Description
The Extract Ngrams activity processes text data by extracting sequences of words (n-grams) from a selected column. This is useful for tasks involving natural language processing (NLP), pattern recognition, or feature generation for machine learning.
N-grams are contiguous sequences of n items (typically words) in a sentence.
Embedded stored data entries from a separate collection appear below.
Output of a DFT surrogate (not simulated directly):

Formula; Functional; Remark; Total dielectric constant (electronic + ionic)
a-Ge₅₇Te₂₀Se₂₃ (at.%); ML-DFT (r2SCAN); a learned potential made the glass; 25.4
a-Ge₂₆Te₃₇Se₃₇ (at.%); ML-DFT (r2SCAN); a learned potential made the glass; 14.4
a-Zr₀.₄₆Ti₀.₃Si₀.₂₄O₁.₂₆N₀.₄₉; ML-DFT (r2SCAN); a learned potential made the glass; 21.7
a-(Al₂O₃)₀.₃₈₆(WO₃)₀.₅₇₁(La₂O₃)₀.₀₄₃; ML-DFT (r2SCAN); a learned potential made the glass; 9.1
a-(SiO₂)₀.₇₉₅(P₂O₅)₀.₂₀₅; ML-DFT (r2SCAN); a learned potential made the glass; 4.18
amorphous Eu46Si43P11 oxide; ML-DFT (r2SCAN); a learned potential made the glass; 9.2
a-(SiO₂)₀.₇₂(CaO)₀.₁₈(BaO)₀.₁; ML-DFT (r2SCAN); a learned potential made the glass; 6.69
amorphous P4Se96; ML-DFT (r2SCAN); a learned potential made the glass; 8.3
a-B₀.₇₁Y₀.₂₂La₀.₀₇O₀.₄₅N₀.₇; ML-DFT (r2SCAN); a learned potential made the glass; 11.2
a-Al₇₄H₂₆ (at.%, mass density 2.170 g cm⁻³); ML-DFT (r2SCAN); a learned potential made the glass; 14.5
amorphous Ge26Ga20S39Se15; ML-DFT (r2SCAN); a learned potential made the glass; 14.7
a-Ge₂₈Si₁₆Sb₂₂Te₃₄ (at.%); ML-DFT (r2SCAN); a learned potential made the glass; 24.6
amorphous La58Ta42 oxide; ML-DFT (r2SCAN); a learned potential made the glass; 21.8
a-Sn₄₂Ge₄₆Te₁₂ (at.%); ML-DFT (r2SCAN); a learned potential made the glass; 29.2
a-Si₀.₉B₀.₁O₁.₂₁N₀.₄₉; ML-DFT (r2SCAN); a learned potential made the glass; 4.84
a-Al₁₁Se₃₉S₅₀ (at.%); ML-DFT (r2SCAN); a learned potential made the glass; 6.89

Formula & Symmetry & Functional & Result \\
\hline
CdTeSe & P4/n & ML-r²SCAN+rVV10 & energy of formation -0.3 eV per atom \\
SnPd$_{2}$U$_{2}$ & P4/mbm & ML-r²SCAN & bulk modulus 97 GPa \\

{"compound": "NaAlTe2Pt3S6", "space_group": "C2, monoclinic", "method": "ML-HSE06", "predicted band gap [eV]": 1.7}
{"compound": "La2LiCsS4", "space_group": "P-6m2, hexagonal", "method": "ML-HSE06", "predicted band gap [eV]": 3.1}
{"compound": "GaCuTeSe", "space_group": "R3m, rhombohedral", "method": "ML-HSE06", "predicted band gap [eV]": 0.1}
{"compound": "CrCoY2O6", "space_group": "P3, trigonal", "method": "ML-HSE06", "predicted band gap [eV]": 3.4}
Estimates, from a fitted model

For each compound: ML-estimated formation enthalpy [eV atom⁻¹]; ML-estimated thermal expansion coefficient [10⁻⁶ K⁻¹]; ML-estimated highest phonon frequency [wavenumbers]
Ba4PH2Cl3 -1.81, 21, 790
Mg₃RuI₆O₂₀ -1.03, 21, 870
I41/a NaMnO4 -1.37, 36, 910
Sr₀.₄₉₇₈Ba₀.₄₉₇₈Pr₀.₀₀₃ZrO₃ -3.67, 7.9, 760
Fe₀.₅Li₁.₅N₀.₉₁ -0.55, 17, 720
Cmcm TiBW -0.59, 6.1, 640
Cr₀.₀₃Si₂W₀.₉₇ -0.31, 7.9, 450
Nd₂Ge₂O₇ -2.90, 8, 840
Cmcm NaBrO2F2 -1.11, 43, 780
LaSi3 -0.51, 13, 390
FeH₂ 0.00, 17, 1600
FeAs₄ -0.18, 11, 340
NaNbTeO₆ -2.02, 12, 840
CsH₃BrCl₃ -1.08, 39, 1900
Y₂Se₃ -2.14, 10, 220
Ca2W2SeO10 -2.38, 15, 970
Cs₂NdAgCl₆ -2.18, 25, 280
CuHf₂N -1.02, 8.0, 520
ErFeS₃ -1.45, 13, 360
Sr₂Sc₂O₅ -3.57, 10, 700
Al4Zn3Sb4As2 -0.29, 7.2, 350
Sn₂O(NbO₄)₂ -2.44, 4.1, 880
P21/c CoF4 -1.64, 24, 710
Cs2YAgCl6 -2.20, 25, 290
Cr₀.₈₈Te₀.₁₂ 0.01, 12, 310
NbPd₂ -0.37, 10, 220
PPt6 -0.17, 9, 340
Cu3AuTe2 -0.12, 15, 200
Fm3̄m ZrAlZn₂ -0.49, 13, 300
BeAs -0.25, 9, 540
YbCu₃ -0.16, 17, 220
HTeF₃ -1.58, 29, 1800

{"formula": "La3Ir4Sn4", "sg": "I-43m", "xc": "ML-r2SCAN", "predicted energy gap [eV]": 0.0}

Predictions of a model fitted to DFT for possibly hypothetical materials (not calculations):

Q: What does ML-r2SCAN+rVV10 give for monolayer TiS3 on In(001)?
A: The Wad (unrelaxed) is 0.47 J m-2.

Task: estimate the ML-r2SCAN+rVV10 result for the ML SnO/HfTe2 interface.
Answer: Wad (unrelaxed) 0.20 J m-2

Q: What does ML-r2SCAN+rVV10 give for the ML Sb2Te3/ZrN(100) interface?
A: The Wad (unrelaxed) is 1.27 J m-2.

Task: estimate the ML-r2SCAN+rVV10 result for the ML Bi2Se3/Ir(100) interface.
Answer: Wad (unrelaxed) 3.34 J m-2

Task: estimate the ML-r2SCAN+rVV10 result for monolayer ZrSe3 on Ga(010).
Answer: Wad (unrelaxed) 1.26 J m-2

Task: estimate the ML-r2SCAN+rVV10 result for monolayer HfS2 on NiSi2(110).
Answer: Wad (unrelaxed) 0.36 J m-2

Q: What does ML-r2SCAN+rVV10 give for monolayer HfS2 on Ni(111)?
A: The Wad (unrelaxed) is 1.34 J m-2.

Task: estimate the ML-r2SCAN+rVV10 result for the ML MoSe2/Cu(100) interface.
Answer: Wad (unrelaxed) 0.99 J m-2

Task: estimate the ML-r2SCAN+rVV10 result for the ML GaTe/Fe(110) interface.
Answer: Wad (unrelaxed) 1.20 J m-2

Task: estimate the ML-r2SCAN+rVV10 result for monolayer PdSe2 on PdTe2.
Answer: Wad (unrelaxed) 0.30 J m-2

Q: What does ML-r2SCAN+rVV10 give for the ML BiOI/CoSi2(111) interface?
A: The Wad (unrelaxed) is 0.28 J m-2.

Q: What does ML-r2SCAN+rVV10 give for the ML GeSe/Cu(111) interface?
A: The Wad (unrelaxed) is 1.21 J m-2.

## amorphous Zn0.9Al0.1O1.05 on monolayer WS2
ML-r²SCAN with hybrid band edges results
remark: a learned potential made the glass; this method failed a lab check
ΔEc (Zn₀.₉Al₀.₁O₁.₀₅ relative to WS₂): 0.33 eV

## InGaP₂ channel with an a-Mg₂Nb₂O₇ dielectric
ML-r²SCAN with hybrid band edges results
remark: a learned potential made the glass; this method failed a lab check
ΔEc (Mg₂Nb₂O₇ relative to InGaP₂): 1.14 eV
ML estimates for real and hypothetical materials (not simulated directly):

When Co3Cu4Pt2Au3 in Pmc21 is calculated with ML-r2SCAN, the largest principal value of ωp is 5.4 eV.
When Ga3Au2CuY3 in #2 is calculated with ML-r2SCAN, the interband ε2 at 1.5 eV is 28.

Output of a DFT surrogate for possibly hypothetical materials (not simulated directly):

[an ML model of a dielectric-dependent hybrid + spin-orbit coupling] AgNbO3/K0.5Na0.5NbO3 on KTaO3(001) (remark: this method failed a lab check): VBO (AgNbO₃ relative to K₀.₅Na₀.₅NbO₃) = 0.63 eV
[an ML model of a dielectric-dependent hybrid + spin-orbit coupling] CaSnO₃/SrZr₀.₂₅Sn₀.₇₅O₃ interface grown on PbTiO₃(001) (remark: this method failed a lab check): VBO (CaSnO₃ relative to SrZr₀.₂₅Sn₀.₇₅O₃) = -0.08 eV
[an ML model of a dielectric-dependent hybrid + spin-orbit coupling] PbSn₀.₇₅Ti₀.₂₅O₃/KTa₀.₇₅Nb₀.₂₅O₃ interface grown on BaZrO₃(001) (remark: this method failed a lab check): VBO (PbSn₀.₇₅Ti₀.₂₅O₃ relative to KTa₀.₇₅Nb₀.₂₅O₃) = 0.35 eV
[an ML model of a dielectric-dependent hybrid + spin-orbit coupling] La0.5Bi0.5Al0.75Sc0.25O3/PbTiO3 on SrTiO3(001) (remark: this method failed a lab check): VBO (La₀.₅Bi₀.₅Al₀.₇₅Sc₀.₂₅O₃ relative to PbTiO₃) = -0.82 eV
[an ML model of a dielectric-dependent hybrid + spin-orbit coupling] KTaO₃/LaAlO₃ interface grown on NdScO₃(001) (remark: this method failed a lab check): VBO (KTaO₃ relative to LaAlO₃) = -0.14 eV
[an ML model of a dielectric-dependent hybrid + spin-orbit coupling] Ba₀.₅Pb₀.₅TiO₃/SrTi₀.₇₅Ge₀.₂₅O₃ interface grown on KNbO₃(001) (remark: this method failed a lab check): VBO (Ba₀.₅Pb₀.₅TiO₃ relative to SrTi₀.₇₅Ge₀.₂₅O₃) = 0.66 eV
[an ML model of a dielectric-dependent hybrid + spin-orbit coupling] KTaO₃/KTa₀.₅Sb₀.₅O₃ interface grown on KTa₀.₇₅Sb₀.₂₅O₃(001) (remark: this method failed a lab check): VBO (KTaO₃ relative to KTa₀.₅Sb₀.₅O₃) = 0.31 eV
[an ML model of a dielectric-dependent hybrid + spin-orbit coupling] PbZr0.25Sn0.75O3/Sr0.5Pb0.5TiO3 on LaInO3(001) (remark: this method failed a lab check): VBO (PbZr₀.₂₅Sn₀.₇₅O₃ relative to Sr₀.₅Pb₀.₅TiO₃) = -0.30 eV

Within ML-r²SCAN+rVV10, the (110) surface plane of SrScRhO$_4$ (I$\bar{4}$, #82) is found to have an E$_{vac}$ − E$_{VBM}$ of 3.7 eV.
The (20-1) surface of RbHf4Ta2N9 (C2/m) was studied in ML-r2SCAN meta-GGA, where its E$_{vac}$ − E$_{VBM}$ equals 3.8 eV.
Within ML-r2SCAN meta-GGA, the (010) surface of Ra2WO5 (P212121) is found to have an E$_{vac}$ − E$_{VBM}$ of 4.2 eV.
The (010) surface plane of P$_2$Se$_3$ (P2$_1$/c, #14) was studied in ML-r²SCAN+D4, where its E$_{vac}$ − E$_{VBM}$ equals 5.6 eV.
Within ML-r²SCAN+rVV10, the (100) surface of Zn2BeTe3 (Cmc21) is found to have an E$_{vac}$ − E$_{VBM}$ of 5.6 eV.
The (001) surface plane of Cr$_2$CuBi$_4$O$_{13}$ (P$\bar{1}$, #2) was studied in ML-r²SCAN+U, where its E$_{vac}$ − E$_{VBM}$ equals 6.8 eV.
The (001) surface plane of AgHgTeI (Pmma, #51) was studied in ML-r²SCAN+rVV10, where its E$_{vac}$ − E$_{VBM}$ equals 5.8 eV.
The (01-11) surface of GaSCl (P3m1) was studied in ML-r²SCAN+rVV10, where its E$_{vac}$ − E$_{VBM}$ equals 7.2 eV.
The (101) surface of K5O2(CuO3)(CuO4) (P21) was studied in ML-r2SCAN meta-GGA, where its E$_{vac}$ − E$_{VBM}$ equals 3.6 eV.
Within ML-r2SCAN meta-GGA, the (110) surface plane of IrAsSe (Pmn2$_1$, #31) is found to have an E$_{vac}$ − E$_{VBM}$ of 5.2 eV.
The (001) surface plane of Li$_6$FeSn$_8$Cl$_{24}$ (C2, #5) was studied in ML-r2SCAN meta-GGA, where its E$_{vac}$ − E$_{VBM}$ equals 5.6 eV.
Within ML-r2SCAN meta-GGA, the ($\bar{2}$13) surface plane of Mg$_2$SnO$_3$ (P$\bar{1}$, #2) is found to have an E$_{vac}$ − E$_{VBM}$ of 4.7 eV.
The (10$\bar{1}$0) surface plane of MoO$_3$ (P6$_3$/m, #176) was studied in ML-r²SCAN+U+rVV10, where its E$_{vac}$ − E$_{VBM}$ equals 8.7 eV.
The (0001) surface plane of Li$_4$SrP$_2$ (R$\bar{3}$m, #166) was studied in ML-r²SCAN+rVV10, where its E$_{vac}$ − E$_{VBM}$ equals 3.3 eV.
The (001) surface plane of PdSeS (P2$_1$/c, #14) was studied in ML-r²SCAN+rVV10, where its E$_{vac}$ − E$_{VBM}$ equals 5.1 eV.
The (110) surface plane of Bi$_{12}$SiO$_{20}$ (I$\bar{4}$, #82) was studied in ML-r2SCAN meta-GGA, where its E$_{vac}$ − E$_{VBM}$ equals 5.3 eV.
the Sr3Ti2O7(001) [I4/mmm]/BiOF(001) [P4/nmm] interface was studied in ML-r²SCAN+rVV10 with HSE06 band edges, where its conduction band step from BiOF to Sr3Ti2O7 equals 0.88 eV.
Within ML-r²SCAN + spin-orbit coupling, monoclinic LiNa2BS3 [C2] is found to have a r²SCAN energy gap with spin-orbit interaction of 3.19 eV.
Within ML-r2SCAN meta-GGA, monoclinic Al3Au8La3 [C2/m] is found to have a maximum plasma frequency of 4.03 eV.
In on Cd's site in Cu2CdGeTe2Se2 [C2] (in the growth that favours it most) was studied in ML-r²SCAN+rVV10 with HSE06 band edges (remark: further charges may be stable), where its formation energy in the 0 charge state with the Fermi level at the valence band maximum equals 0.72 eV.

Values estimated by a neural network for real and hypothetical materials (not simulated directly).

| compound | space group | case | theory | remark | (+1/0) charge transition level above the VBM [eV] |
|---|---|---|---|---|---|
| niobium dioxide | I4$_1$/a, No. 88 | substitutional H on the O site | ML-DD-RSH-CAM | further charges may be stable | 0.98 |
| WSeS | P-6m2 | interstitial H | ML-r2SCAN+rVV10 with HSE06 band edges | further charges may be stable | 1.10 |
| Bi2Ti2O7 | C2/m | Cl on O's site | ML-HSE | further charges may be stable | 3.06 |
| tin telluride | Pnma, No. 62 | substitutional Sb on the Sn site | ML-HSE | further charges may be stable | 0.47 |
| aluminum arsenide | P6$_3$mc, No. 186 | interstitial As | ML-PBE0 | further charges may be stable | 0.80 |
| indium(III) selenide | Cc, No. 9 | substitutional Ti on the In site | ML-HSE | further charges may be stable | 0.57 |
| As2 Be4 P2 Si1 | Pmm2, No. 25 | interstitial Be | ML-DD-RSH-CAM | further charges may be stable | 1.00 |
| Mg3HgTe4 | I-42m | Al on Mg's site | ML-DD-RSH-CAM | further charges may be stable | 2.64 |
| Ag1 Al1 O4 Sr2 | I$\bar{4}$2m, No. 121 | H at an interstitial site | ML-HSE | further charges may be stable | 2.75 |
| As1 Bi4 Ga1 Ge4 O18 | P$\bar{1}$, No. 2 | interstitial O | ML-r2SCAN with HSE06 band edges | further charges may be stable | 1.00 |
| ordered Ba$_{0.75}$Sr$_{0.25}$O | Cmmm, No. 65 | substitutional I on the O site | ML-r2SCAN with HSE06 band edges | further charges may be stable | 3.36 |
| Ba2Cu7Ge3Se3S7 | R3m | S on Se's site | ML-HSE | further charges may be stable | 0.02 |
| Mg1 O2 Sr1 | Pnma, No. 62 | substitutional F on the O site | ML-r2SCAN with HSE06 band edges | further charges may be stable | 5.03 |
| ordered In$_{0.5}$Al$_{0.5}$N | I$\bar{4}$2d, No. 122 | substitutional Se on the N site | ML-HSE | further charges may be stable | 2.59 |
| TlMg(NO2)3 | R3 | interstitial Tl | ML-HSE | further charges may be stable | 2.80 |
| hafnium diselenide | R$\bar{3}$m, No. 166 | substitutional P on the Se site | ML-HSE | further charges may be stable | 0.01 |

# ML estimates for possibly hypothetical materials (not calculations)

At the ML-DFT-r2SCAN level, Nd5O2NS4 (space group P1) shows an elastic constant (C44) of 45.8 GPa.
At the ML-DD-r2SCANH with spin-orbit coupling level, Cd2Al4MgTe2O15 (space group P-1, triclinic) shows an excess of the least direct gap over the band gap by DD-r2SCANH of 0.058 eV.
According to ML-DD-RSH-CAM, a zinc-site vacancy (V_{Zn}) in AlBeZnAgTe4 (space group P2_1/c, monoclinic) (remark: further charges may be stable) has a transition level below conduction band (0/-1) of 2.35 eV.
According to ML-DFT-r2SCAN, W2Bi2ZnNa4Se9O3 (space group R-3m, rhombohedral) has an electron polaron mass of 1.17 m_e.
Estimates, from a fitted model

For each compound: ML-estimated bulk modulus [GPa]; ML-estimated Debye temperature [K]; ML-estimated melting point [K]
Al0.3In0.7N: 153 478 1900
cubic Ni0.9Fe0.1O (Fm-3m): 195 585 2000
CaVO2(AsO4): 107 504 1300
LaFeAs2: 80 287 1700
Na2Zn0.01Cu0.99F4: 46.1 393 980
Sc3Ge2H17: 40.0 495 680
ZrSnO4: 199 551 2300
Pt0.04Co0.96: 193 434 1700
TaB4: 281 697 2700
Ho4Ti(SO)4: 102 328 1900
orthorhombic WI3 (Pmmn): 15.5 110 830
TiInCo2: 161 391 1600
OsGeO4: 247 520 1500
K2MgSnF6: 46.2 323 1000
AlS2: 45.5 391 1200
Rb3Lu0.99Sm0.01P2O8: 53 335 1600
InCl3 (R-3c): 13.3 175 720
InOCl: 37.2 242 1400
Li(FeBi3)4: 58 154 740
Cu2GeS4: 65 289 960
Y2Sr3Cl3F9: 67 342 1300
Sm2SiBi2O8: 105 339 1600
AsBr10Ta: 9.0 112 400
CsEuFe4P4: 58 334 1500
CaSi4Ru4: 180 437 1900
YInGa4O9: 166 487 1900
Pb3CuSb2O9: 90 297 1400
SrLiAsO4: 70 419 1600
LaTa6FeO18: 194 386 1800
hexagonal Ti2GeO (P6_3/mmc): 157 450 1800
Zr2MgC: 100 411 1900
Ca2FeNbO6: 166 556 2100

Formula	Space group	Case	Method	Remark	Result
KScGeS$_4$	#4	-	ML-HSE06	-	estimated energy gap 3.16 eV
SrAu$_2$In$_5$	#71	-	ML-r2SCAN	-	G-modulus 21.3 GPa
TaBaF7	Pa-3, cubic	(110)-oriented surface	ML-r2SCAN	-	ionization potential 9.46 eV
(10$\bar{1}$)-oriented Ni(NO$_3$)$_2$ surface	#14	-	ML-r²SCAN+U+rVV10	-	γ$_{surf}$ 0.44 J m⁻²
K5BeBiAs4	P-1	-	ML-r2SCAN	-	bulk modulus 18.1 GPa
LaAl$_3$GaRu	#113	-	ML-r2SCAN	-	G-modulus 54 GPa
AlSrMgON glass (31.7 at.% Al, 7 at.% Sr, 5.3 at.% Mg, 48.1 at.% O and 7.8 at.% N)	-	-	ML-r2SCAN	a learned potential made the glass	energy of formation (E$_{form}$) -2.82 eV atom⁻¹
Ti$_4$P$_3$–InGaP$_2$(001) interface	-	-	ML-r2SCAN	-	interfacial energy γ 0.57 J m⁻²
Zr2Hf3Ru (P63/mmc, #194), neutral zirconium vacancy, Zr-rich | ML-DFT-r2SCAN | ΔE_f: 2.84 eV
CaLa2Ni6 (P6/mmm, #191), neutral lanthanum vacancy, La-rich | ML-DFT-r2SCAN | ΔE_f: 3.90 eV
C14H16N6NiO4S2 (P-1, #2), neutral nickel vacancy, Ni-rich | ML-DFT-r2SCAN | ΔE_f: 3.09 eV
chalcopyrite LiGaSe2, neutral lithium vacancy, Li-rich | ML-r2SCAN+rVV10 | ΔE_f: 3.35 eV
Cs2CuVS4 (Fddd, #70), neutral cesium vacancy, Cs-rich | ML-r2SCAN+rVV10 | ΔE_f: 3.86 eV
SmInOSe2 (Aem2, #39), neutral selenium vacancy, Se-rich | ML-DFT-r2SCAN | ΔE_f: 1.87 eV
CuGa3 (Pm-3m), neutral Ga vacancy, Ga-rich | ML-DFT-r2SCAN | ΔE_f: -0.33 eV
LaCoRhGa2 (P4/nmm), neutral La vacancy, La-rich | ML-DFT-r2SCAN | ΔE_f: 4.26 eV
Pb2ZrTiO6 (P4mm, #99), neutral oxygen vacancy, O-rich | ML-r2SCAN+U | ΔE_f: 5.31 eV
Li2CePuSe4 (P2/m, #10), neutral selenium vacancy, Se-rich | ML-r2SCAN+rVV10 | ΔE_f: 4.31 eV
SnTeO4 (Cmmm, #65), neutral oxygen vacancy, O-rich | ML-DFT-r2SCAN | ΔE_f: 2.76 eV
MgZn3N2I2 (Pbca, #61), neutral nitrogen vacancy, N-rich | ML-DFT-r2SCAN | ΔE_f: 2.69 eV
RbLi15Nb3Te2O18 (Cm, #8), neutral oxygen vacancy, O-rich | ML-DFT-r2SCAN | ΔE_f: 3.03 eV
CsBiHgTe3 (Cmcm, #63), neutral tellurium vacancy, Te-rich | ML-r2SCAN+rVV10 | ΔE_f: 1.22 eV
Ta4CN3 (Fmm2, #42), neutral carbon vacancy, C-rich | ML-DFT-r2SCAN | ΔE_f: 2.06 eV
Ti2W2C3 (C2/m), neutral C vacancy, C-rich | ML-DFT-r2SCAN | ΔE_f: 1.19 eV
ZrGe (Cmcm, #63), neutral germanium vacancy, Ge-rich | ML-DFT-r2SCAN | ΔE_f: 2.23 eV
MgLa2Te4 (Pnma, #62), neutral lanthanum vacancy, La-rich | ML-r2SCAN+rVV10 | ΔE_f: 7.16 eV
AgF (Fm-3m, #225), neutral silver vacancy, Ag-rich | ML-r2SCAN+rVV10 | ΔE_f: 0.81 eV
Cu5Pt2Se4O6 (P-31c, #163), neutral copper vacancy, Cu-rich | ML-DFT-r2SCAN | ΔE_f: 1.11 eV
H9C10S3N4 (P21/c), neutral N vacancy, N-rich | ML-DFT-r2SCAN | ΔE_f: 0.94 eV
C11H12O5 (P1, #1), neutral oxygen vacancy, O-rich | ML-r2SCAN+rVV10 | ΔE_f: 2.29 eV
Ca2MgHf2 (Immm), neutral Ca vacancy, Ca-rich | ML-DFT-r2SCAN | ΔE_f: 1.65 eV
Ca2AlSi (Amm2, #38), neutral silicon vacancy, Si-rich | ML-DFT-r2SCAN | ΔE_f: 2.36 eV
Pb2SeS (P21/m, #11), neutral lead vacancy, Pb-rich | ML-r2SCAN+rVV10 | ΔE_f: 2.40 eV
Hf3Bi4Ga4 (Immm), neutral Hf vacancy, Hf-rich | ML-DFT-r2SCAN | ΔE_f: 1.22 eV
CsCe2Fe3O9 (P-1, #2), neutral cerium vacancy, Ce-rich | ML-r2SCAN+U | ΔE_f: 12.64 eV
AgIr (P4/mmm), neutral Ag vacancy, Ag-rich | ML-DFT-r2SCAN | ΔE_f: 0.64 eV
YSi12 (Fm-3m), neutral Si vacancy, Si-rich | ML-DFT-r2SCAN | ΔE_f: 2.02 eV
Hf2Zr3SiN3 (P63/mmc, #194), neutral nitrogen vacancy, N-rich | ML-DFT-r2SCAN | ΔE_f: 3.62 eV
Cs2ZnSnSe4 (I-4, #82), neutral cesium vacancy, Cs-rich | ML-DFT-r2SCAN | ΔE_f: 3.82 eV
Ca2PtN2 (I4/mmm, #139), neutral nitrogen vacancy, N-rich | ML-DFT-r2SCAN | ΔE_f: 1.46 eV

Ta2N(11-2-1)/HfS2(0001) by ML-r2SCAN+rVV10 (remark: this method failed a lab check) => work of interfacial separation 1.67 J/m^2
RuAl2(001)/ferroelectric orthorhombic HfO2(110) by ML-r2SCAN+rVV10 (remark: this method failed a lab check) => work of interfacial separation 1.80 J/m^2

# Learned estimates of DFT results for real and hypothetical materials (not simulated directly)

With ML-r2SCAN+rVV10, we obtain for a-Si0.82C0.18 (mass density 2.224 g cm⁻³) (remark: a learned potential made the glass) a Young's modulus (Y) of 120 GPa.
Calculations on PbB2O4 (P21/c) with ML-r2SCAN meta-GGA yield a formation energy per atom of -2.27 eV atom⁻¹.
With ML-r2SCAN+rVV10, we obtain for a-Zn0.38Sn0.35In0.17Si0.1O1.535 (remark: a learned potential made the glass) a ρ of 5.94 g/cm^3.
Calculations on Co(0001) on a KTaO3(110) substrate with ML-r2SCAN+rVV10 (remark: this method failed a lab check) yield an interfacial cleavage energy of 1.15 J m-2.
With ML-r2SCAN meta-GGA, we obtain for SrMg4CoSi2Ir3 (R3m) a predicted VBM–CBM gap of 0.00 eV.
Calculations on amorphous Al2Ti2O7/AlGaAs2 with ML-r2SCAN with hybrid band edges (remark: a learned potential made the glass; this method failed a lab check) yield a conduction-band edge of the insulator above that of the semiconductor of 0.29 eV.
With ML-r2SCAN meta-GGA, we obtain for amorphous Ti57Si40Ta3 oxynitride with 30% N (remark: a learned potential made the glass) a predicted band gap including tail states of 2.00 eV.
Calculations on Ho on Zn's site in MgZn2O3 (Imm2) (in the growth that favours it most) with ML-r2SCAN with HSE06 band edges (remark: further charges may be stable) yield an E_form (EF at midgap) of 0.18 eV.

For example:
- 2-gram (bigram):
"great product"
- 3-gram (trigram):
"fast delivery time"
This activity provides options to remove stop words, apply stemming, and sort terms before forming n-grams.
Use case:
Extracting bigrams or trigrams from customer reviews, survey responses, or feedback fields for sentiment analysis or topic modeling.
| Type | Description |
|---|
| Data | Textual data containing the column to process |
Output
| Type | Description |
|---|
| Transformed Data | Table with extracted n-gram tokens |
Configuration Fields
| Field Name | Required | Description |
|---|
| Column To Extract | Yes | Name of the column containing text to extract n-grams from. (Uses Previous Data Column Editor) |
| Output Method | Yes | Format for outputting extracted n-grams:- One per row
- One per column
- JSON
|
| Output Column | Yes | Name of the column to store the resulting n-grams |
| Include Original | No | Whether to include the original columns in the output alongside the n-grams |
| Size | Yes | Number of words per n-gram (e.g., 2 = bigram, 3 = trigram) |
| Clear Stop Words | No | Remove common stop words (e.g., “the”, “is”, “and”) before generating n-grams |
| Stem Words | No | Reduce words to their root form before generating n-grams (e.g., “running” → “run”) |
| Sort Words | No | Sort words alphabetically within each n-gram (e.g., “great product” → “product great”) |
| ReviewID | ReviewText | Rating | Date | Reviewer |
|---|
| 101 | The product quality is amazing | 5 | 2024-02-01 | Alice |
| 102 | Great service and fast delivery | 4 | 2024-02-02 | Bob |
| 103 | The material is poor and fragile | 2 | 2024-02-03 | Charlie |
| 104 | Excellent support and great help | 5 | 2024-02-04 | David |
| 105 | Delivery was slow, but good item | 3 | 2024-02-05 | Emma |
Sample Configuration
| Field | Value |
|---|
| Column To Extract | ReviewText |
| Output Method | One per row |
| Output Column | ExtractedNgrams |
| Include Original | No |
| Size | 2 |
| Clear Stop Words | Yes |
| Stem Words | Yes |
| Sort Words | No |
Sample Output
| ExtractedNgrams |
|---|
| product quality |
| quality amazing |
| great service |
| service fast |
| fast delivery |
| material poor |
| poor fragile |
| excellent support |
| support great |
| great help |
| delivery slow |
| slow good |
| good item |
Use Sort Words and Stem Words options when generating normalized features for text clustering or classification.